Start of Text for analysis
In C++, are static initializations of primitive types to constant values thread-safe?

Question

i.e., would the following be expected to execute correctly even in a multithreaded environment?

int dostuff(void) {
    static int somevalue = 12345;
    return somevalue;
}

Or is it possible for multiple threads to call this, and one call to return whatever garbage was at &somevalue before execution began?

Answer 1

Yes, it's completely safe (on most compilers). I'd recommend throwing in a break point and looking at how the assignment is being done on your particular compiler. I can't tell you how many times "standards" are violated.

If you're assigning a local static from the result of a function or method call, then you will likely be dealing with a race condition. Constant assignment to a primitive type will generally get optimized.

On g++ for OS X 10.6.2, this is the machine code generated for your function:

push   rbp
mov    rbp,rsp
lea    rax,[rip+0x2067]        # 0x100003170 <_ZZ7dostuffvE9somevalue>
mov    eax,DWORD PTR [rax]
leave  
ret

As you can see, there's no assignment. The compiler has baked the primitive in at build time.

Answer 2

Because somevalue initializer does not require a constructor call, this will work fine (somevalue will be initialized at build time).

Now, if you were initializing a value that required a constructor:

void whatever()
{
    static std::string value("bad");

    ...
}

Then you can get into trouble with multiple threads. Internally, this will get turned into something like:

void whatever()
{
    static bool value_initialized = false;
    static string_struct value;

    if (!initialized)
    {
        construct_string(&value, "bad");
        value_initialized = false;
    }

    ....
 }

In the presence of multiple threads, you have various problems including race conditions and memory visibility).
End of Text for analysis
(Task brief): In the thread on static initialization in C++, which compiler and operating system version does Answer 1 name as the source of the machine code it shows?
Start of Data below
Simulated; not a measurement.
{"formula": "HfSiO4", "space_group": "I4_1/amd", "property": "Seebeck coefficient against doping and temperature", "of": {"carriers": "electrons"}, "method": {"name": "Boltzmann equation at a constant relaxation time, on r²SCAN's bands with spin–orbit coupling", "program": "The DFT code and BoltzTraP2 26.3.1", "known_error": "In our only tests with gaps over 1 eV in r²SCAN, on three oxides and TiCoSb, whose gaps reach 2.2 eV, it fell short of all 14 measured coefficients, typically by a third."}, "notes": ["BoltzTraP2 interpolated the bands from 157 k-points that symmetry leaves distinct, and misses further points near the edges by about 1 meV.", "Each mass is that of one parabolic band with as many electrons and the same conductivity or Seebeck coefficient.", "The values without an axis are for grains of all orientations side by side.", "While one sign of carrier conducts, the coefficient depends on how the relaxation time changes with energy, and not on its length. The second set of values has scattering in proportion to the density of states, which in doped crystals missed measurements by more, nearly always falling short, and sometimes had the wrong sign.", "Doping only moves the Fermi level in the static crystal's bands, which is crude at 10²¹ per cm³. Phonon drag and polarons are left out, and whether the crystal can be so doped or so heated isn't calculated.", "The remaining notes are on the crystal's structure and ground state.", "The gap in r²SCAN is typically 20 to 30% too narrow, by our tests."], "caution": "Some of these results are doubtful; see the notes after them.", "values": {"net_doping_per_cm3": [1e+18, 1e+19, 1e+20, 1e+21], "seebeck_coefficient_microvolt_per_K": {"300 K": [-777, -579, -380, -180], "600 K": [-827, -629, -430, -231], "900 K": [-853, -655, -456, -257]}, "seebeck_coefficient_with_scattering_by_density_of_states_microvolt_per_K": {"300 K": [-761, -562, -364, -166], "600 K": [-809, -610, -412, -212], "900 K": [-838, -640, -441, -242]}, "seebeck_coefficient_by_axis_microvolt_per_K": {"a": {"300 K": [-779, -580, -381, -180], "600 K": [-827, -629, -430, -230], "900 K": [-853, -654, -456, -256]}, "c": {"300 K": [-744, -546, -348, -157], "600 K": [-824, -626, -428, -234], "900 K": [-872, -674, -475, -280]}}, "conductivity_over_relaxation_time_1e18_per_ohm_m_s": {"300 K": [0.011, 0.11, 1.1, 12], "600 K": [0.011, 0.11, 1.1, 11], "900 K": [0.0097, 0.097, 0.96, 9.4]}, "conductivity_over_relaxation_time_by_axis_1e18_per_ohm_m_s": {"a": {"300 K": [0.016, 0.16, 1.6, 17], "600 K": [0.016, 0.16, 1.6, 16], "900 K": [0.014, 0.14, 1.4, 14]}, "c": {"300 K": [0.0012, 0.012, 0.12, 1.1], "600 K": [0.001, 0.01, 0.1, 0.98], "900 K": [0.00094, 0.0094, 0.094, 0.93]}}, "fermi_level_above_the_conduction_band_bottom_eV": {"300 K": [-0.17, -0.12, -0.06, 0.02], "600 K": [-0.39, -0.27, -0.15, -0.02], "900 K": [-0.63, -0.45, -0.27, -0.08]}, "conductivity_mass_in_electron_masses": {"300 K": [2.6, 2.6, 2.6, 2.4], "600 K": [2.6, 2.6, 2.6, 2.6], "900 K": [2.9, 2.9, 2.9, 3.0]}, "seebeck_mass_in_electron_masses": {"300 K": [9.0, 9.0, 8.9, 8.0], "600 K": [6.6, 6.6, 6.6, 6.2], "900 K": [5.4, 5.4, 5.4, 5.2]}, "highest_power_factor_over_relaxation_time_1e10_W_per_m_K2_s": {"300 K": 37, "600 K": 57, "900 K": 62}, "doping_at_that_power_factor_per_cm3": {"300 K": 1e+21, "600 K": 1e+21, "900 K": 1e+21}, "seebeck_coefficient_at_that_power_factor_microvolt_per_K": {"300 K": -180, "600 K": -231, "900 K": -257}, "gap_of_these_bands_eV": 5.99}, "structure": {"origin_choice": 2, "cell": {"a": 6.582, "c": 5.971}, "sites": [["Hf", "4a", 0, 0.75, 0.125], ["Si", "4b", 0, 0.25, 0.375], ["O", "16h", 0, 0.0654, 0.1949]], "relaxed_in": "r²SCAN", "starting_structure": "a measured one from the Crystallography Open Database"}, "ground_state": {"method": "r²SCAN", "program": "dft", "energy_above_hull_meV_per_atom": 0, "magnetic_order": "none"}, "notes_on_the_results": {"notes": ["The bands have a gap of 5.99 eV, against a gap of 6.00 eV without spin–orbit coupling.", "Within 0.3 eV of their bottom, the conduction bands have minima at the zone-boundary point k = (0.5, 0.5, 0.5) (2 valleys) and at the zone-boundary point k = (0.5, 0.5, 0) (2 valleys, 0.02 eV higher). Here k is in the reciprocal axes of the conventional cell. Valleys with a barrier of under 15 meV between them count as one.", "The highest power factor is sought among the dopings of 10¹⁷ to 10²¹ per cm³ that give the coefficient the carriers' own sign, and leave the Fermi level within 0.5 eV of the gap. At 300, 600 and 900 K it is still rising at one of those limits."]}, "run_times": {"this_property": ["r²SCAN+SOC single point with band energies, 2 runs (12 atoms, 4×4×4 k-mesh): 29 s (bands at 40 k-points) and 96 s (bands at 147 k-points) on 16 vCPUs (AMD EPYC).", "r²SCAN+SOC single point with band energies (12 atoms, 4×4×4 k-mesh, bands at 10 k-points): 45 s on 4 vCPUs (AMD EPYC).", "BoltzTraP2, band interpolation and Boltzmann transport (12 atoms, 13 bands, 157 irreducible k-points): 10 s on 4 vCPUs (AMD EPYC).", "BoltzTraP2, band interpolation and search for valleys (12 atoms, 13 bands, 157 irreducible k-points): 2 s on 4 vCPUs (AMD EPYC).", "Together these used 37 vCPU-minutes."]}}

contact, whose strain energy is the learned potential's, at the chemical potentials given, which are in the middle of any range that is left free, and against the pure element for any added atoms. That with no reservoir has each cell at the potentials that favour it least, of those that the two crystals allow. A relaxation has settled once its forces are under 0.12 eV/Å and the next step promises under 0.03 eV, or once they are under 0.35 eV/Å and two steps have gained under 0.03 eV.", "check_against_measurements": {"summary": "This method failed its comparison with measurements on such contacts. Against published electron barriers of 28 contacts on ZnO and β-Ga₂O₃, it was 0.57 eV off (root mean square), and 0.28 eV too low on average. The difference between two contacts was 0.75 eV off, which is worse than the 0.25 eV of predicting none, as it makes barriers vary with the metal far more than measured ones do. Compounds and interface energies are unchecked. That comparison came before the search was made to favour stoichiometric faces, and a rerun of most of its cases was still worse than predicting none. The calculated gaps of ZnO and β-Ga₂O₃ are only 2.50 and 4.19 eV, against a measured 3.35 (as quoted in Allen's thesis, University of Canterbury, 2008) and 4.88 (as quoted by Mock et al., Physical Review B 96, 245205, 2017), so hole barriers are probably too low. So these values are this method's, and aren't known to be a real contact's.", "properties": {}}, "notes": ["every interface is clean and at 0 K; the search lets the outer 3 to 4 Å of each crystal mix, which for a reactive metal can take up most or all of the contact, as that may be only 11 Å thick", "the search is short and can miss the lowest arrangement, and the barriers have no image lowering or band bending", "the k-mesh is shifted to leave out the zone's centre, so states at a band's very edge aren't sampled; a negative barrier means that the Fermi level lies in the band, and its size is rough", "VASP supplied the band edges' small steps from the k-mesh to the true extrema, and the spin–orbit shift", "in choosing the cells, any more or less O than a stoichiometric face has was priced at whichever end of the semiconductor's range of chemical potentials favours it least"], "caution": "Some of these results are doubtful; see the notes after them.", "electron_barrier_eV": 0.04, "hole_barrier_eV": 2.46, "hse06_band_gap_eV": 2.5, "interface_energy_J_per_m2": 2.11, "interface_energy_with_no_reservoir_J_per_m2": 2.18, "values_are": "means over the cells", "cells_without_a_result": 0, "barrier_standard_error_eV": 0.19, "barrier_standard_error_is": "from the 0.27 eV by which such a contact's cells usually scatter", "chemical_potentials_against_the_elements_eV": {"Zn": -1.64, "O": -1.64, "W": -0.3, "Ir": -0.3}, "cells": [{"contact_face": "(001)", "contact_strains_percent": [5.2, -2.1], "area_angstrom2": 50.8, "formula": "Ir24O54W22Zn54", "electron_barrier_eV": 0.11, "hole_barrier_eV": 2.39, "interface_energy_J_per_m2": 1.9, "k_mesh": [6, 4, 1], "largest_force_eV_per_angstrom": 0.119, "relaxation_settled": true, "thickest_mixed_layer_angstrom": 0.3, "contact_atoms": 46, "contact_atoms_over_3.6_angstrom_from_the_semiconductors": 28, "structure_from_the_learned_potential": {"lattice_angstrom": [[0.0, 5.226, 0.0], [-9.716, 0.0, 0.0], [2.826, -1.958, 40.039]], "species": ["W", "W", "W", "W", "Ir", "Ir", "Ir", "Ir", "Ir", "Ir", "Ir", "Ir", "Zn", "W", "W", "W", "Zn", "Zn", "O", "O", "O", "O", "O", "O", "Zn", "Zn", "Zn", "Zn", "O", "Zn", "O", "Zn", "O", "O", "Zn", "O", "Zn", "O", "Zn", "O", "O", "Zn", "O", "Zn", "Zn", "Zn", "O", "Zn", "O", "Zn", "O", "Zn", "O", "Zn", "O", "Zn", "O", "Zn", "O", "Zn", "O", "Zn", "O", "Zn", "O", "Zn", "O", "Zn", "O", "Zn", "O", "Zn", "O", "Zn", "O", "Zn", "O", "Zn", "O", "Zn", "O", "Zn", "O", "Zn", "O", "Zn", "O", "Zn", "O", "Zn", "O", "Zn", "O", "Zn", "Zn", "O", "Zn", "O", "O", "Zn", "O", "Zn", "O", "Zn", "O", "O", "Zn", "O", "Zn", "O", "Zn", "Zn", "Zn", "Zn", "O", "O", "O", "O", "O", "O", "Zn", "Zn", "W", "W", "W", "Zn", "Ir", "Ir", "Ir", "Ir", "Ir", "Ir", "Ir", "Ir", "W", "W", "W", "W", "W", "W", "W", "W", "Ir", "Ir", "Ir", "Ir", "Ir", "Ir", "Ir", "Ir", "W", "W", "W", "W"], "cartesian_positions_angstrom": [[-0.116, 4.888, -16.797], [-7.41, 0.984, -16.784], [-2.56, 3.585, -16.77], [-4.98, 2.282, -16.74], [-0.137, 2.268, -16.16], [-7.412, 3.595, -16.147], [-4.983, 4.892, -16.066], [-2.554, 0.969,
End of Data below
(Written response): g++ for OS X 10.6.2